According to the email thread on disk partitioning, how much space is assigned to /home?

*Extract provided*:
+++
I can't take the guided partitioning route because I use my hard disk drive to dual boot with Microsoft Windows 10.






On Wednesday, July 29, 2020, 5:53:01 AM GMT+8, Andrew Cater <amacater@gmail.com> wrote: 





To be honest, on 256G - when you don't know what you want - I'd be inclined to take the guided partitioning all in one partition layout as a good start. Logs rotate these days, downloads can be deleted. If you know you're going to be running lots of things in one particular partition, that's slightly different - I have 6TB as a dedicated LVM volume under /srv here in one machine because there's a local Linux mirror across my desk, but that's exceptional

On Tue, Jul 28, 2020 at 9:23 PM Dan Ritter <dsr@randomstring.org> wrote:
> gajuph4pre@yahoo.com wrote: 
>> I have manually partitioned my hard disk drive as follows:
>> 
>> /boot is assigned 200MB
>> /root is assigned 10GB
>> /swap is assigned 20GB
>> /home is assigned 35GB
>> /var is assigned 10GB
>> /usr is assigned 5GB
>> /usr-local is assigned 5GB
>> /opt is assigned 5GB
>> /srv is assigned 5GB
>> 
>> In terms of capacity, which of the above partitions are over-provisioned?
+++
*Supplied records*:

Relaxed structures from a DFT study of these cases:
- a 2-atom Sn cluster on bare β-Mo2N(001)
- a single Sn adatom on bare β-Mo2N(001)
- a 3-atom Sn cluster on bare β-Mo2N(001)
- a 4-atom Sn cluster on bare β-Mo2N(001)
- a 5-atom Sn cluster on bare β-Mo2N(001)
- a 6-atom Sn cluster on bare β-Mo2N(001)

They can include metastable forms and reference structures, such as a clean host or a free molecule. Learned potentials proposed many of the starting structures, and made any amorphous part.

A slab (Mo64N32Sn), relaxed in PBEsol with the first 48 atoms held:
97
Lattice="12.0144 0 0 0 12.0144 0 0 0 24.9" pbc="T T F"
Mo 3.004 0 2
Mo 9.011 0 2
Mo 0 3.004 2
Mo 6.007 3.004 2
Mo 3.004 6.007 2
Mo 9.011 6.007 2
Mo 0 9.011 2
Mo 6.007 9.011 2
N 4.505 1.502 2.11
N 10.513 1.502 2.11
N 1.502 4.505 2.11
N 7.509 4.505 2.11
N 4.505 7.509 2.11
N 10.513 7.509 2.11
N 1.502 10.513 2.11
N 7.509 10.513 2.11
Mo 0 0 2.221
Mo 6.007 0 2.221
Mo 3.004 3.004 2.221
Mo 9.011 3.004 2.221
Mo 0 6.007 2.221
Mo 6.007 6.007 2.221
Mo 3.004 9.011 2.221
Mo 9.011 9.011 2.221
Mo 1.502 1.502 3.975
Mo 7.509 1.502 3.975
Mo 4.505 4.505 3.975
Mo 10.513 4.505 3.975
Mo 1.502 7.509 3.975
Mo 7.509 7.509 3.975
Mo 4.505 10.513 3.975
Mo 10.513 10.513 3.975
N 3.004 0 4.085
N 9.011 0 4.085
N 0 3.004 4.085
N 6.007 3.004 4.085
N 3.004 6.007 4.085
N 9.011 6.007 4.085
N 0 9.011 4.085
N 6.007 9.011 4.085
Mo 4.505 1.502 4.196
Mo 10.513 1.502 4.196
Mo 1.502 4.505 4.196
Mo 7.509 4.505 4.196
Mo 4.505 7.509 4.196
Mo 10.513 7.509 4.196
Mo 1.502 10.513 4.196
Mo 7.509 10.513 4.196
N 1.508 1.496 6.061
N 7.51 1.506 6.058
Mo 9.019 3.015 6.149
N 4.51 4.506 6.058
N 10.51 4.508 6.056
Mo 6.019 6.015 6.149
Mo 12.003 5.999 6.149
N 1.497 7.509 6.058
N 7.512 7.506 6.056
Mo 9.003 8.999 6.149
N 4.499 10.519 6.061
N 10.512 10.508 6.058
Mo 6.005 0.011 6.162
Mo 3.014 3.001 6.162
Mo 2.993 9.013 6.162
Mo 0.003 12.004 6.162
Mo 3.004 0 6.274
Mo 9.011 0 6.27
Mo 0.012 2.992 6.262
Mo 5.989 2.985 6.261
Mo 3.004 6.007 6.27
Mo 9.011 6.007 6.265
Mo 0.019 9.03 6.261
Mo 5.996 9.023 6.262
Mo 4.51 1.506 7.945
Mo 10.517 1.498 7.941
Mo 1.506 4.502 7.941
Mo 4.501 7.513 7.941
Mo 1.497 10.508 7.945
Mo 7.505 10.517 7.941
Mo 1.485 1.518 8.031
Mo 7.494 1.482 8.03
Mo 4.485 4.491 8.03
Mo 7.539 4.535 7.996
Relaxed structures: CaLa2Ni4Ga2

In CaLa2Ni4Ga2, one Ni atom in 12 (4-fold site) was replaced by Mn, Co or Cu. All runs used one cell of 27 atoms, in which the atoms and the lattice relaxed.

CaLa2Ni4Ga2 (C2/m), relaxed in HSE06:
{"group": "C2/m", "cell": {"a": 10.224, "b": 4.199, "c": 8.216, "beta": 98.37}, "sites": [["Ca", "2a", 0, 0, 0], ["Ga", "4i", 0.1827, 0.5, 0.793], ["La", "4i", 0.1195, 0.5, 0.3756], ["Ni", "4i", 0.0911, 0, 0.6371], ["Ni", "4i", 0.2449, 0.5, 0.0889]]}

Mn substituting for Ni (4-fold site) in CaLa2Ni4Ga2 (C2/m), 1 in 12, spin-polarized, relaxed in r2SCAN:
27
Lattice="5.1645 -6.3088 0.0179 -5.1645 -6.3088 -0.0179 1.4417 0 -8.0939" pbc="T T T"
Ca 1.439 -8.401 -8.09
Ca 1.439 -4.216 -8.09
Ni -1.283 -8.404 -7.383
Ni 3.857 -6.309 -7.378
Ni -1.283 -4.214 -7.383
Ga 4.424 -8.41 -6.387
Ga -0.731 -6.309 -6.386
Ga 4.424 -4.207 -6.387
Ni 0.014 -8.405 -5.187
Ni 0.014 -4.213 -5.187
La 2.139 -10.484 -5.107
La 2.159 -6.309 -5.052
Ni 5.177 -6.309 -5.137
La 2.139 -2.133 -5.107
La -0.755 -10.425 -3.038
La -0.598 -6.309 -3.046
La -0.755 -2.193 -3.038
Ni 1.456 -8.392 -2.939
Mn -3.753 -6.309 -2.927
Ni 1.456 -4.225 -2.939
Ga -3.01 -8.446 -1.677
Ga 2.249 -6.309 -1.7
Ga -3.01 -4.172 -1.677
Ni 2.719 -8.402 -0.677
Ni -2.427 -6.309 -0.712
Ni 2.719 -4.216 -0.677
Ca 5.132 -6.309 0.01

Mn substituting for Ni (4-fold site) in CaLa2Ni4Ga2 (C2/m), 1 in 12, spin-polarized, relaxed in PBEsol:
27
Lattice="5.1022 -6.2332 0.0231 -5.1022 -6.2332 -0.0231 1.4158 0 -8.0004" pbc="T T T"
Ca 1.417 -8.308 -7.997
Ca 1.417 -4.159 -7.997
Ni -1.293 -8.305 -7.31
Ni 3.791 -6.233 -7.288
Ni -1.293 -4.161 -7.31
Ga 4.372 -8.308 -6.288
Ga -0.735 -6.233 -6.295
Ga 4.372 -4.159 -6.288
Ni 0.01 -8.31 -5.105
Ni 0.01 -4.157 -5.105
La 2.125 -10.363 -5.019
La 2.118 -6.233 -4.995
Ni 5.126 -6.233 -5.041
La 2.125 -2.104 -5.019
La -0.733 -10.345 -2.999
La -0.653 -6.233 -3.005
La -0.733 -2.121 -2.999
Ni 1.413 -8.288 -2.922
Mn -3.695 -6.233 -2.925
Ni 1.413 -4.179 -2.922
Ga -2.972 -8.335 -1.705
Ga 2.184 -6.233 -1.693
Ga -2.972 -4.132 -1.705
Ni 2.71 -8.307 -0.676
Ni -2.396 -6.233 -0.715
Ni 2.71 -4.16 -0.676
Ca 5.083 -6.233 0.017

Mn substituting for Ni (4-fold site) in CaLa2Ni4Ga2 (C2/m), 1 in 12, spin-polarized, relaxed in HSE06:
27
Lattice="5.1345 -6.385 0.0654 -5.1345 -6.385 -0.0654 1.359 0 -8.1402" pbc="T T T"
Ca 6.448 -6.385 -8.047
Ni -1.351 -8.503 -7.425
Ni 3.752 -6.385 -7.385
Ni -1.351 -4.267 -7.425
Ga 4.328 -8.513 -6.422
Ga -0.805 -6.385 -6.439
Ga 4.328 -4.257 -6.422
La 2.078 -10.593 -5.159
Ni -0.042 -8.501 -5.217
Ni -0.042 -4.269 -5.217
La 2.078 -2.177 -5.159
La 2.14 -6.385 -5.076
Ni 5.089 -6.385 -5.087
La -0.806 -10.483 -3.085
La -0.574 -6.385 -3.084
La -0.806 -2.287 -3.085
Ni 1.443 -8.501 -2.967
Mn -3.76 -6.385 -2.965
Ni 1.443 -4.269 -2.967
Ga -3.02 -8.554 -1.672
Ga 2.263 -6.385 -1.68
Ga -3.02 -4.216 -1.672
Ni 2.712 -8.501 -0.674
Ni -2.425 -6.385 -0.746
Ni 2.712 -4.269 -0.674
Ca -0.004 -8.492 -0.003
Ca -0.004 -4.278 -0.003

Co substituting for Ni (4-fold site) in CaLa2Ni4Ga2 (C2/m), 1 in 12, relaxed in r2SCAN:
27
Lattice="5.1297 -6.2267 0.0276 -5.1297 -6.2267 -0.0276 1.4178 0 -8.1172" pbc="T T T"
Ca 1.415 -8.307 -8.115
Ca 1.415 -4.146 -8.115
Ni -1.317 -8.301 -7.425
Ni 3.809 -6.227 -7.415
Ni -1.317 -4.152 -7.425
Ga 4.377 -8.299 -6.41
Ga -0.747 -6.227 -6.405
Ga 4.377 -4.155 -6.41
Ni -0.023 -8.314 -5.19
Ni 5.088 -6.227 -5.192
Ni -0.023 -4.139 -5.19
La 2.081 -6.227 -5.057
La 2.103 -10.396 -5.043
La 2.103 -2.058 -5.043
La -0.666 -10.426 -3.057
La -0.666 -2.028 -3.057
Co -3.616 -6.227 -2.957
La -0.723 -6.227 -3.043
Ni 1.43 -8.302 -2.93
Ni 1.43 -4.151 -2.93
Ga -2.962 -8.286 -1.723
Ga 2.154 -6.227 -1.694
Ga -2.962 -4.168 -1.723
Ni 2.725 -8.311 -0.701
Ni -2.373 -6.227 -0.686
Ni 2.725 -4.143 -0.701
Ca -5.117 -6.227 -0.032

Co substituting for Ni (4-fold site) in CaLa2Ni4Ga2 (C2/m), 1 in 12, relaxed in PBEsol:
27
Lattice="5.0767 -6.1655 0.0369 -5.0767 -6.1655 -0.0369 1.3879 0 -8.0351" pbc="T T T"
Ca 1.384 -8.224 -8.034
Ca 1.384 -4.108 -8.034
Ni -1.329 -8.22 -7.353
Ni -1.329 -4.111 -7.353
Ni 3.743 -6.166 -7.332
Ga 4.334 -8.216 -6.316
Ga -0.739 -6.166 -6.328
Ga 4.334 -4.115 -6.316
Ni -0.013 -8.231 -5.11
Ni 5.06 -6.166 -5.105
Ni -0.013 -4.1 -5.11
La 2.094 -10.287 -4.997
La 2.074 -6.166 -5.006
La 2.094 -2.044 -4.997
La -0.686 -10.321 -3.02
Co -3.627 -6.166 -2.98
La -0.736 -6.166 -3.016
La -0.686 -2.01 -3.02
Ni 1.391 -8.224 -2.919
Ni 1.391 -4.107 -2.919
Ga -2.948 -8.203 -1.732
Ga 2.114 -6.166 -1.691
Ga -2.948 -4.129 -1.732
Ni 2.707 -8.229 -0.688
Ni -2.339 -6.166 -0.69
Ni 2.707 -4.102 -0.688
Ca -5.066 -6.166 -0.041

Co substituting for Ni (4-fold site) in CaLa2Ni4Ga2 (C2/m), 1 in 12, relaxed in HSE06:
27
Lattice="5.0868 -6.278 0.082 -5.0868 -6.278 -0.082 1.32 0 -8.1544" pbc="T T T"
Ca 1.311 -8.375 -8.152
Ca 1.311 -4.181 -8.152
Ni -1.409 -8.368 -7.474
Ni -1.409 -4.188 -7.474
Ni 3.695 -6.278 -7.408
Ga -0.816 -6.278 -6.464
Ga 4.265 -8.366 -6.431
Ga 4.265 -4.19 -6.431
Ni -0.095 -8.391 -5.228
Ni -0.095 -4.165 -5.228
La 2.015 -6.278 -5.071
Ni 4.969 -6.278 -5.149
La 2.042 -10.489 -5.048
La 2.042 -2.067 -5.048
La -0.699 -10.516 -3.078
La -0.769 -6.278 -3.073
La -0.699 -2.04 -3.078
Ni 1.402 -8.362 -2.954
Co -3.565 -6.278 -2.992
Ni 1.402 -4.194 -2.954
Ga -2.946 -8.347 -1.751
Ga -2.946 -4.209 -1.751
Ga 2.119 -6.278 -1.654
Ni 2.701 -8.384 -0.699
Ni -2.332 -6.278 -0.717
Ni 2.701 -4.172 -0.699
Ca -5.066 -6.278 -0.085

Cu substituting for Ni (4-fold site) in CaLa2Ni4Ga2 (C2/m), 1 in 12, relaxed in r2SCAN:
27
Lattice="5.1531 -6.2928 0.0338 -5.1531 -6.2928 -0.0338 1.4132 0 -8.0556" pbc="T T T"
Ca 6.545 -6.293 -8.012
Ni -1.322 -8.39 -7.362
Ni -1.322 -4.196 -7.362
Ni 3.828 -6.293 -7.325
Ga -0.754 -6.293 -6.388
Ga 4.398 -8.391 -6.341
Ga 4.398 -4.194 -6.341
Ni -0.017 -8.381 -5.153
Ni -0.017 -4.205 -5.153
La 2.105 -10.463 -5.054
Ni 5.145 -6.293 -5.092
La 2.105 -2.122 -5.054
La 2.128 -6.293 -5.022
La -0.726 -10.421 -3.04
La -0.641 -6.293 -3.047
La -0.726 -2.164 -3.04
Ni 1.443 -8.391 -2.907
Cu -3.758 -6.293 -2.933
Ni 1.443 -4.195 -2.907
Ga -2.991 -8.411 -1.693
Ga 2.199 -6.293 -1.677
Ga -2.991 -4.175 -1.693
Ni 2.745 -8.382 -0.678
Ni -2.438 -6.293 -0.734
Ni 2.745 -4.204 -0.678
Ca 0.002 -8.384 -0.003
Ca 0.002 -4.202 -0.003

Cu substituting for Ni (4-fold site) in CaLa2Ni4Ga2 (C2/m), 1 in 12, relaxed in PBEsol:
27
Lattice="5.0962 -6.2371 0.0411 -5.0962 -6.2371 -0.0411 1.3856 0 -7.9735" pbc="T T T"
Ca 6.464 -6.237 -7.922
Ni -1.331 -8.315 -7.292
Ni -1.331 -4.159 -7.292
Ni 3.764 -6.237 -7.249
Ga 4.343 -8.317 -6.251
Ga -0.753 -6.237 -6.301
Ga 4.343 -4.157 -6.251
Ni -0.014 -8.308 -5.082
Ni -0.014 -4.166 -5.082
La 2.087 -10.375 -4.997
La 2.107 -6.237 -4.973
Ni 5.078 -6.237 -5.01
La 2.087 -2.099 -4.997
La -0.732 -10.332 -3.01
La -0.655 -6.237 -3.011
La -0.732 -2.142 -3.01
Ni 1.414 -8.315 -2.901
Cu -3.731 -6.237 -2.921
Ni 1.414 -4.159 -2.901
Ga -2.964 -8.336 -1.704
Ga 2.169 -6.237 -1.682
Ga -2.964 -4.138 -1.704
Ni 2.726 -8.308 -0.669
Ni -2.398 -6.237 -0.73
Ni 2.726 -4.166 -0.669
Ca 0.003 -8.311 -0.002
Ca 0.003 -4.163 -0.002

Cu substituting for Ni (4-fold site) in CaLa2Ni4Ga2 (C2/m), 1 in 12, relaxed in HSE06:
27
Lattice="5.1308 -6.337 0.0782 -5.1308 -6.337 -0.0782 1.338 0 -8.0918" pbc="T T T"
Ca 6.446 -6.337 -8.002
Ni -1.386 -8.448 -7.4
Ni -1.386 -4.226 -7.4
Ni 3.736 -6.337 -7.326
Ga 4.321 -8.451 -6.363
Ga -0.813 -6.337 -6.446
Ga 4.321 -4.223 -6.363
Ni -0.07 -8.44 -5.167
Ni -0.07 -4.234 -5.167
La 2.063 -10.537 -5.074
Ni 5.063 -6.337 -5.066
La 2.063 -2.137 -5.074
La 2.092 -6.337 -5.039
La -0.766 -10.485 -3.067
La -0.661 -6.337 -3.065
La -0.766 -2.189 -3.067
Cu -3.769 -6.337 -2.993
Ni 1.426 -8.453 -2.931
Ni 1.426 -4.221 -2.931
Ga -2.991 -8.472 -1.701
Ga 2.186 -6.337 -1.654
Ga -2.991 -4.202 -1.701
Ni -2.426 -6.337 -0.77
Ni 2.736 -8.44 -0.672
Ni 2.736 -4.234 -0.672
Ca 0.002 -8.442 -0.003
Ca 0.002 -4.232 -0.003

Relaxed structures from a DFT study of Re on La's site in La2O3 (P-3m1)

They can include metastable forms and reference structures, such as a clean host or a free molecule. Learned potentials proposed many of the starting structures, and made any amorphous part.

A periodic cell (La23O36Re, charge +4), relaxed in r2SCAN:
60
Lattice="7.8705 0 -6.1266 -3.9353 6.8161 -6.1266 3.9353 6.8161 6.1266" pbc="T T T"
O 5.296 8.269 -9.993
O 5.919 5.708 -8.427
O 1.844 5.816 -8.277
La 3.831 4.672 -7.718
La 5.845 7.828 -7.499
La 1.891 8.067 -7.499
O 3.937 9.087 -7.212
O 2.161 3.412 -6.133
O 4.16 6.48 -6.052
O 7.821 6.468 -6.117
O -0.276 7.031 -6.115
O 6.081 10.587 -6.05
O 7.85 0.688 -6.004
O 6.512 3.08 -6.005
Re 7.87 2.271 -4.879
La 3.948 2.236 -4.691
La 2.109 5.564 -4.651
La -1.949 5.711 -4.688
La 7.905 9.265 -4.654
La 6.008 5.683 -4.596
La -0.049 8.997 -4.594
La 3.933 9.086 -4.638
La 5.847 12.591 -4.595
O 0.008 4.591 -4.149
O 4.103 4.48 -3.979
O 1.99 7.891 -4.022
O 5.944 8.002 -4.022
O 3.876 11.368 -4.024
O 7.838 11.534 -3.981
O 6.479 1.507 -3.866
O 7.906 3.862 -3.869
O 0 2.272 -2.45
O 3.948 2.238 -2.3
O 9.801 5.684 -2.301
O 2.028 5.554 -2.216
O 6.084 5.723 -2.153
O -0.054 8.911 -2.152
O 7.948 9.2 -2.219
O 1.834 12.502 -2.218
O 3.935 9.088 -2.081
La 1.942 1.158 -1.677
La -0.017 4.511 -1.679
La 9.873 7.961 -1.675
La 4.105 4.568 -1.59
La 1.996 7.829 -1.568
La 5.994 8.039 -1.566
La -0.06 11.204 -1.593
La 3.82 11.395 -1.573
La 8.003 4.554 -1.369
O 3.844 6.651 -0.009
O 8.191 6.944 0.006
O 1.874 10.394 -0.007
O 1.379 3.044 0.121
O 5.502 3.38 0.074
La 3.938 9.088 1.345
La 1.932 5.686 1.435
La 5.739 5.615 1.471
O 1.928 7.936 1.98
O 5.936 7.92 1.979
O 3.8 4.434 2.145

A periodic cell (La23O36Re, atomic moments summing to 1.9 μB), relaxed in r2SCAN:
60
Lattice="7.8705 0 -6.1266 -3.9353 6.8161 -6.1266 3.9353 6.8161 6.1266" pbc="T T T"
O 3.989 9.121 -8.627
O 5.898 5.751 -8.403
O 1.968 5.73 -8.258
La 1.978 8.002 -7.755
La 3.944 4.56 -7.658
La 5.923 7.968 -7.646
O 5.835 10.137 -6.251
O 5.661 3.704 -6.248
O 4.061 6.95 -6.181
O 2.123 10.151 -6.175
O 1.936 3.445 -6.07
O 0.008 6.8 -6.051
O 7.797 6.854 -6.114
La -2.011 5.617 -4.676
La 3.923 2.357 -4.574
La 1.891 5.655 -4.579
La 5.858 5.694 -4.642
La 0.119 9.062 -4.641
La 3.976 9.075 -4.614
La 7.891 9.057 -4.581
La 5.945 12.566 -4.609
Re 8.705 2.768 -4.27
O -2.052 7.97 -4.157
O 7.855 4.504 -4.079
O 7.849 11.315 -3.958
O 4.002 11.353 -3.957
O 5.655 1.083 -3.942
O -0.034 4.524 -3.916
O 3.895 4.611 -3.882
O 2.018 7.907 -3.934
O 5.925 7.954 -3.904
O 0.047 9.012 -2.255
O 5.928 5.651 -2.173
O 9.83 5.72 -2.24
O 2.016 12.491 -2.181
O -0.004 2.264 -2.121
O 1.919 5.626 -2.05
O 3.951 9.082 -2.135
O 7.893 9.052 -2.129
O 3.86 2.337 -2.012
La -0.009 11.333 -1.579
La 3.97 4.611 -1.491
La 7.917 4.561 -1.492
La 1.986 7.94 -1.496
La 5.933 7.942 -1.499
La 3.974 11.354 -1.52
La 1.901 1.084 -1.435
La -0.122 4.526 -1.44
La 9.871 7.945 -1.411
O -0.026 13.291 -0.18
O 7.867 6.716 -0.076
O 3.941 6.82 0.004
O 1.951 10.202 0.017
O 1.789 3.347 0.234
La 2.06 5.746 1.524
La 6.005 5.715 1.53
La 3.954 9.102 1.538
O 4.036 4.552 2.055
O 1.993 7.97 2.203
O 5.92 7.968 2.202

A periodic cell (La23O36Re, charge -2, atomic moments summing to 1.9 μB), relaxed in r2SCAN:
60
Lattice="7.8705 0 -6.1266 -3.9353 6.8161 -6.1266 3.9353 6.8161 6.1266" pbc="T T T"
O 3.876 9.05 -8.56
O 1.979 5.679 -8.305
O 5.914 5.722 -8.332
La 3.944 4.542 -7.664
La 1.975 7.96 -7.745
La 5.895 8.012 -7.727
O 5.614 3.612 -6.239
O 3.967 6.9 -6.161
O 5.837 10.139 -6.229
O 2.09 10.192 -6.177
O 1.916 3.43 -6.095
O 0.028 6.702 -6.093
O 7.841 6.871 -6.12
La 3.921 2.328 -4.571
La -1.981 5.624 -4.64
La 1.886 5.681 -4.581
La 5.844 5.685 -4.648
La 7.888 9.023 -4.612
La 3.941 9.08 -4.647
La 0.044 9.158 -4.631
La 5.958 12.531 -4.636
Re 8.802 2.816 -4.202
O 7.816 4.578 -4.1
O -1.953 7.909 -4.145
O 5.645 1.028 -3.967
O 7.871 11.295 -3.97
O 3.992 11.357 -3.98
O -0.015 4.51 -3.87
O 3.878 4.594 -3.895
O 1.989 7.929 -3.946
O 5.899 7.945 -3.947
O 5.905 5.654 -2.193
O 9.821 5.749 -2.168
O 0.069 9.049 -2.199
O 3.943 9.085 -2.182
O 7.868 9.05 -2.174
O 2.03 12.522 -2.161
O -0.022 2.266 -2.081
O 1.919 5.665 -2.084
O 3.884 2.302 -2.045
La 7.897 4.496 -1.585
La -0.011 11.363 -1.579
La 3.931 4.573 -1.478
La 1.985 7.946 -1.499
La 5.912 7.929 -1.518
La 3.964 11.361 -1.522
La 1.893 1.129 -1.355
La -0.058 4.516 -1.37
La 9.833 7.971 -1.404
O 7.811 6.818 -0.057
+++
*Solution to the exercise*:
35GB